Lealman is a small community in central Pinellas County with a very active community association.
The federal government designated Lealman for revitalization because most of the residents are in the low- to moderate-income range. This project is part of the county’s revitalization plan for the area because the creek and surrounding greenway are an important part of the community. In fact, developing the drainage/stormwater basin into a park was a priority for the residents.
“The community had a vision of what the creek could become,” said Kenneth Welch, vice chair of the Pinellas County Board of County Commissioners.
“This is a great example of how a project, sparked by community involvement, can come to fruition,” said Heidi McCree, Governing Board chair. “It is wonderful to see the results of another cooperative effort between the District and Pinellas County.”
The project involved designing and constructing stormwater treatment for runoff entering Joes Creek, the removal of invasive species and the restoration of upland and wetland habitats in and around the stormwater treatment facilities.
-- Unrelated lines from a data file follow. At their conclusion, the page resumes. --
Simulation summary

crystal, system, theory, remark, result
gas-phase reaction Ti(NMe2)4 + H2 → TiH(NMe2)3 + HNMe2, -, CCSD(T)//PBE0-D3(BJ), not checked against measurements, "ΔH‡ (298 K), one step, relative to separated reactants 108.3 kJ/mol"
the gas-phase reaction AlCl2(NMe2) → AlHCl2 + MeN=CH2, -, PBE0-D3(BJ), not checked against measurements; the saddle lies below the separated products, "enthalpy of activation at 298 K (one step) 158.8 kJ/mol; STS − S_reactants at 298 K and 1 bar, single step 4 J/(mol K)"
gas-phase reaction W(NtBu)2(NMe2)2 + SiH4 → W(NtBu)2H(NMe2) + SiH3(NMe2), -, r²SCAN-D4//PBE0-D3(BJ), not checked against measurements; a lower saddle may have been missed, "ΔH‡ (298 K), one step, relative to separated reactants 46.0 kJ/mol"
the gas-phase reaction WOF4 + H2 → W(O)HF3 + HF, -, r²SCAN-D4//PBE0-D3(BJ), not checked against measurements, "ΔH‡ (298 K), one step, relative to separated reactants 157.1 kJ/mol"
the gas-phase reaction Si(NMe2)3(NEtMe) → Si(NHMe)(NMe2)3 + C2H4, -, r²SCAN-D4//PBE0-D3(BJ), not checked against measurements, enthalpy of activation at 298 K (one step) 274.3 kJ/mol
gas-phase CH₃OH activation by Ru(C₆H₆) through oxidative addition to yield RuH(C₆H₆)(CH₃O), -, PW6B95-D3(BJ)//ωB97X-D3(BJ) (ωB97X-V for some structures), the same calculation in ωB97M-V missed its lab check on activation energies, enthalpic barrier at 298 K from infinitely separated reactants along the singlet reaction path 0.0 kJ/mol
the gas-phase reaction Si(CH3)3(OH) → Si(CH3)2(O) + CH4, -, ωB97M-V//PBE0-D3(BJ), this method missed its lab check on main-group barriers, activation enthalpy at 298 K (one step) 261.5 kJ/mol
exchange reaction TiCl₄(g) + SiH(CH₃)₃(g) → TiHCl₃(g) + SiCl(CH₃)₃(g), -, PBE0-D3(BJ)//ωB97X-D3(BJ), not checked against measurements, enthalpic barrier at 298 K from infinitely separated reactants along the singlet reaction path 88.6 kJ/mol
the gas-phase silylation Ta(CH3)3Cl2 + Si2H6 → Ta(SiH3)(CH3)3Cl + SiH3Cl, -, r²SCAN-D4//ωB97X-D3(BJ), not checked against measurements, enthalpic barrier at 298 K from infinitely separated reactants along the singlet reaction path 177.1 kJ/mol
gas-phase reaction Ca(dmap)2 + H2O → Ca(OH)(dmap) + Hdmap, dmap: 1-dimethylamino-2-propoxo, r²SCAN-D4//PBE0-D3(BJ), not checked against measurements; the saddle lies below the separated products; the reactants first form a complex; the barrier from the reactants' complex may be much higher, "ΔH‡ (298 K), one step, relative to separated reactants -103.2 kJ/mol"
the gas-phase reaction AlMe2Cl + H2O → AlMeCl(OH) + CH4, -, r²SCAN-D4//PBE0-D3(BJ), not checked against measurements; the reactants first form a complex; the barrier from the reactants' complex may be much higher, "ΔH‡ (298 K), one step, relative to separated reactants -32.6 kJ/mol"
gas-phase reaction Ti(NHEt)(NMe2)3 → Ti(NH2)(NMe2)3 + C2H4, -, CCSD(T)//PBE0-D3(BJ), not checked against measurements, enthalpy of activation at 298 K (one step) 270.5 kJ/mol
gas-phase reaction TiH(NEt2)3 → Ti(NEt2)2 + HNEt2, -, ωB97M(2)//PBE0-D3(BJ), not checked against measurements; the saddle lies below the separated products; the program warned about an electronic state; the products need a change of spin, enthalpy of activation at 298 K (one step) 210.5 kJ/mol
gas-phase reaction NbF5 + H2O → NbF4(OH) + HF, -, CCSD(T)//PBE0-D3(BJ), not checked against measurements; the saddle lies below the separated products; the barrier from the reactants' complex may be much higher, "ΔH‡ (298 K), one step, relative to separated reactants 6.6 kJ/mol"
gas-phase reaction Al(CH3CH(CH2)CH3)2(CH2CHCH2) → Al(CH3CH(CH2)CH3)(CH2CHCH2)(CH3) + CH3CHCH2, -, RPBE//PBE0-D3(BJ), "the same calculation in ωB97M-V missed its lab check on main-group barriers; a bond opens before this saddle, over an unknown barrier", activation enthalpy at 298 K (one step) 133.0 kJ/mol
the gas-phase reaction AlH2(OEt) → AlH3 + MeCHO, -, PBE0-D3(BJ), not checked against measurements; the saddle lies below the separated products, "enthalpy of activation at 298 K (one step) 144.0 kJ/mol; STS − S_reactants at 298 K and 1 bar, single step -6 J/(mol K)"
gas-phase reaction Al(CH3CH(CH3)O)(CH3)2 → AlH(CH3)2 + CH3C(CH3)O, -, CCSD(T)//PBE0-D3(BJ), the same calculation in ωB97M-V missed its lab check on main-group barriers; the saddle lies below the separated products, activation enthalpy at 298 K (one step) 141.9 kJ/mol
the gas-phase reaction SnH3(nPr) → SnH2 + C3H8, -, CCSD(T)//PBE0-D3(BJ), not checked against measurements, enthalpy of activation at 298 K (one step) 213.8 kJ/mol
the gas-phase ligand exchange SiH3N(CH3)2 + SiCl4 → SiH2ClN(CH3)2 + SiHCl3, -, PBE0-D3(BJ)//ωB97X-D3(BJ), not checked against measurements, enthalpic barrier at 298 K from infinitely separated reactants along the singlet reaction path 122.7 kJ/mol
the gas-phase reaction SeEt2 → SeHEt + C2H4, -, PBE0-D3(BJ), not checked against measurements, "enthalpy of activation at 298 K (one step) 246.2 kJ/mol; STS − S_reactants at 298 K and 1 bar, single step 12 J/(mol K)"
gas-phase reaction Mo((CH3)3CN)2(N(CH3)2)2 → Mo((CH3)3CN)2(CH3NCH2) + HN(CH3)2, -, PBE0-D3(BJ), the same calculation in ωB97M-V missed its lab check on main-group barriers; the saddle lies below the separated products, "activation enthalpy at 298 K (one step) 156.2 kJ/mol; transition-state entropy relative to reactants at 298 K and 1 bar, one step -20 J/(mol K)"
gas-phase reaction Te(OtBu)2 + H2O → Te(OH)(OtBu) + tBuOH, -, CCSD(T)//ωB97M-V, not checked against measurements; the barrier from the reactants' complex may be much higher, "ΔH‡ (298 K), one step, relative to separated reactants 64.0 kJ/mol"
gas-phase NH₃ activation by Ru(C₆H₆) through oxidative addition to yield RuH(C₆H₆)(NH₂), -, ωB97M-V//ωB97X-D3(BJ) (ωB97X-V for some structures), this method missed its lab check on activation energies, enthalpic barrier at 298 K from infinitely separated reactants along the singlet reaction path 30.9 kJ/mol
gas-phase reaction Ga(vinyl)Cl2 → GaHCl2 + C2H2, -, PBE0-D3(BJ), not checked against measurements, "enthalpy of activation at 298 K (one step) 253.4 kJ/mol; STS − S_reactants at 298 K and 1 bar, single step -6 J/(mol K)"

Calculated properties

Calculations on ordered Ge<sub>0.75</sub>Sn<sub>0.25</sub> [R3m, rhombohedral] with PET-OMAD-S (machine-learned potential) yield a shear modulus (Hill average) of 28.29 GPa, a Young's modulus (Hill average) of 72.34 GPa, an elastic constant C11 of 95.17 GPa, an elastic constant C12 of 34.54 GPa, an elastic constant C13 of 31.56 GPa and an elastic constant C33 of 104.2 GPa.

Calculations on the titanium vanadium palladium silicide TiVPd<sub>2</sub>Si<sub>4</sub> [P4/mmm, tetragonal] with r2SCAN yield a shear modulus (Hill average) of 13.43 GPa, a Young's modulus (Hill average) of 39.25 GPa, an elastic constant C11 of 167.5 GPa, an elastic constant C12 of 165.8 GPa, an elastic constant C13 of 161.1 GPa and an elastic constant C33 of 191.5 GPa.

Calculations on BaAuSi<sub>2</sub>Ge [I4mm, tetragonal] with SevenNet-0 (machine-learned potential) yield a shear modulus (Hill average) of 12.83 GPa, a Young's modulus (Hill average) of 35.94 GPa, an elastic constant C11 of 86.29 GPa, an elastic constant C12 of 61.67 GPa, an elastic constant C13 of 52.23 GPa and an elastic constant C33 of 60.82 GPa.

Calculations on Lu<sub>2</sub>Si<sub>2</sub>O<sub>7</sub> (lutetium pyrosilicate) [P2<sub>1</sub>/c, monoclinic] with SevenNet-0 (machine-learned potential) yield a shear modulus (Hill average) of 67.74 GPa, a Young's modulus (Hill average) of 175.0 GPa, a Poisson's ratio (Hill average) of 0.292, a longitudinal speed of sound in a polycrystal of 6.088 km/s, a transverse speed of sound in a polycrystal of 3.301 km/s and an elastic Debye temperature of 471.5 K. In the lab, Lu2Si2O7 (beta (type C), C2/m) shows a Young's modulus of 198 GPa (ceramic, 300 K, nanoindentation).

Calculations on CdHg<sub>3</sub>S<sub>3</sub>Te [R3m, rhombohedral] with PBEsol yield a shear modulus (Hill average) of 14.41 GPa, a Young's modulus (Hill average) of 39.69 GPa, an elastic constant C11 of 75.98 GPa, an elastic constant C12 of 42.75 GPa, an elastic constant C13 of 40.81 GPa and an elastic constant C33 of 84.40 GPa.

With PET-OMAD-S (machine-learned potential), we obtain for the Nb-Mo-Rh compound NbMo<sub>2</sub>Rh [Ama2, orthorhombic] a shear modulus (Hill average) of 83.66 GPa, a Young's modulus (Hill average) of 224.2 GPa, a Poisson's ratio (Hill average) of 0.340, a longitudinal speed of sound in a polycrystal of 5.763 km/s, a transverse speed of sound in a polycrystal of 2.839 km/s and an elastic Debye temperature of 380.6 K.

With PET-OMat-S (machine-learned potential), we obtain for the magnesium mercury telluride Mg<sub>2</sub>Hg<sub>5</sub>Te<sub>7</sub> [R3m, rhombohedral] a shear modulus (Hill average) of 14.22 GPa, a Young's modulus (Hill average) of 37.31 GPa, an elastic constant C11 of 56.23 GPa, an elastic constant C12 of 23.46 GPa, an elastic constant C13 of 19.57 GPa and an elastic constant C33 of 59.90 GPa.

With PET-MAD-S 1.6 (machine-learned potential), we obtain for GaAl<sub>2</sub>B<sub>2</sub>N<sub>5</sub> [Cm, monoclinic] a shear modulus (Hill average) of 165.6 GPa, a Young's modulus (Hill average) of 407.3 GPa, a Poisson's ratio (Hill average) of 0.230, a Vickers hardness (empirical estimate) of 25.00 GPa, a longitudinal speed of sound in a polycrystal of 10.66 km/s and a transverse speed of sound in a polycrystal of 6.315 km/s.

With PET-OMat-S (machine-learned potential), we obtain for Ga<sub>2</sub>AlP<sub>2</sub>As [I-4m2, tetragonal] a shear modulus (Hill average) of 44.73 GPa, a Young's modulus (Hill average) of 111.2 GPa, an elastic constant C11 of 139.4 GPa, an elastic constant C12 of 26.19 GPa, an elastic constant C13 of 51.34 GPa and an elastic constant C33 of 112.2 GPa.

With r2SCAN, we obtain for the cesium sodium yttrium chloride CsNa<sub>2</sub>YCl<sub>6</sub> [R3, rhombohedral] a shear modulus (Hill average) of 7.12 GPa, a Young's modulus (Hill average) of 18.73 GPa, an elastic constant C11 of 27.31 GPa, an elastic constant C12 of 13.12 GPa and an elastic constant C13 of 11.07 GPa.

With EAM (force field), we obtain for Ti3Mo4 [R-3m] a shear modulus (Hill average) of 86.94 GPa, a Young's modulus (Hill average) of 224.3 GPa, an elastic constant C11 of 307.8 GPa, an elastic constant C12 of 123.6 GPa, an elastic constant C13 of 108.4 GPa and an elastic constant C33 of 305.5 GPa.

Calculations on the Zr-Pt-Ni-Cu compound ZrPtNiCu [Pmmm, orthorhombic] with SevenNet-0 (machine-learned potential) yield a shear modulus (Hill average) of 49.08 GPa, a Young's modulus (Hill average) of 132.9 GPa, a Poisson's ratio (Hill average) of 0.354, a longitudinal speed of sound in a polycrystal of 4.407 km/s, a transverse speed of sound in a polycrystal of 2.094 km/s and an elastic Debye temperature of 283.4 K.

With PBEsol, we obtain for GeSn<sub>3</sub>Te<sub>3</sub>Se [Amm2, orthorhombic] a shear modulus (Hill average) of 25.49 GPa, a Young's modulus (Hill average) of 63.50 GPa, a Poisson's ratio (Hill average) of 0.246, a longitudinal speed of sound in a polycrystal of 3.446 km/s, a transverse speed of sound in a polycrystal of 2.001 km/s and an elastic Debye temperature of 215.1 K.

With PET-OMAD-S (machine-learned potential), we obtain for Ga<sub>2</sub>Al<sub>4</sub>P<sub>3</sub>As<sub>3</sub> [P3m1, trigonal] a shear modulus (Hill average) of 38.49 GPa, a Young's modulus (Hill average) of 98.03 GPa, an elastic constant C11 of 128.7 GPa, an elastic constant C12 of 52.40 GPa, an elastic constant C13 of 34.10 GPa and an elastic constant C33 of 150.4 GPa.

With SevenNet-l3i5 (machine-learned potential), we obtain for Sc6Co3RuNi2 [I4mm] a shear modulus (Hill average) of 34.53 GPa, a Young's modulus (Hill average) of 94.72 GPa, a highest zone-centre vibration of the computed cell of 278.8 cm⁻¹, an energy of mixing from Sc3Ru2Ni and Sc3Co2Ni in the P4/mmm structure of -15.42 meV/atom, a Poisson's ratio (Hill average) of 0.371 and a longitudinal speed of sound in a polycrystal of 5.372 km/s.

With PET-OMat-S (machine-learned potential), we obtain for SrPt3Cu2 [P6/mmm] a shear modulus (Hill average) of 58.28 GPa, a Young's modulus (Hill average) of 151.7 GPa, an elastic constant C11 of 204.7 GPa, an elastic constant C12 of 91.21 GPa, an elastic constant C13 of 81.49 GPa and an elastic constant C33 of 228.2 GPa.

The project also included educational signage describing the project benefits, a paved path complete with a bridge over the creek and a low-impact parking area.
“The Joes Creek Greenway is a birder’s paradise,” said Denise Tenuto, District project manager. “Several species of birds, including limpkins, night herons, great white herons, roseate spoonbills and red-shouldered hawks, can now be seen by the public on a regular basis at Joes Creek Greenway.”
After the ceremonial vine cutting, residents eagerly walked across the new bridge and along the paved path to get a closer view of the wildlife.
“Seeing what this project means to the people of this community really puts what we do on a Board level into perspective,” said Todd Pressman, Governing Board member and co-chair of the Pinellas-Anclote River Basin Board.
The Pinellas County School System plans to use the Joes Creek Greenway for environmental education and to promote environmental stewardship. The county estimates at least 47,800 students will visit the site the first year.
The project was funded by Pinellas County and the District’s Pinellas-Anclote River Basin Board and Surface Water Improvement and Management (SWIM) program. The county budgeted $449,000 for the project and received a $266,500 community development block grant for the project. The Basin Board contributed $118,000 and the SWIM program funded $117,000.
The next phase of the project involves expanding the trail and constructing public restrooms, as well as additional bank stabilization, habitat restoration and stormwater treatment.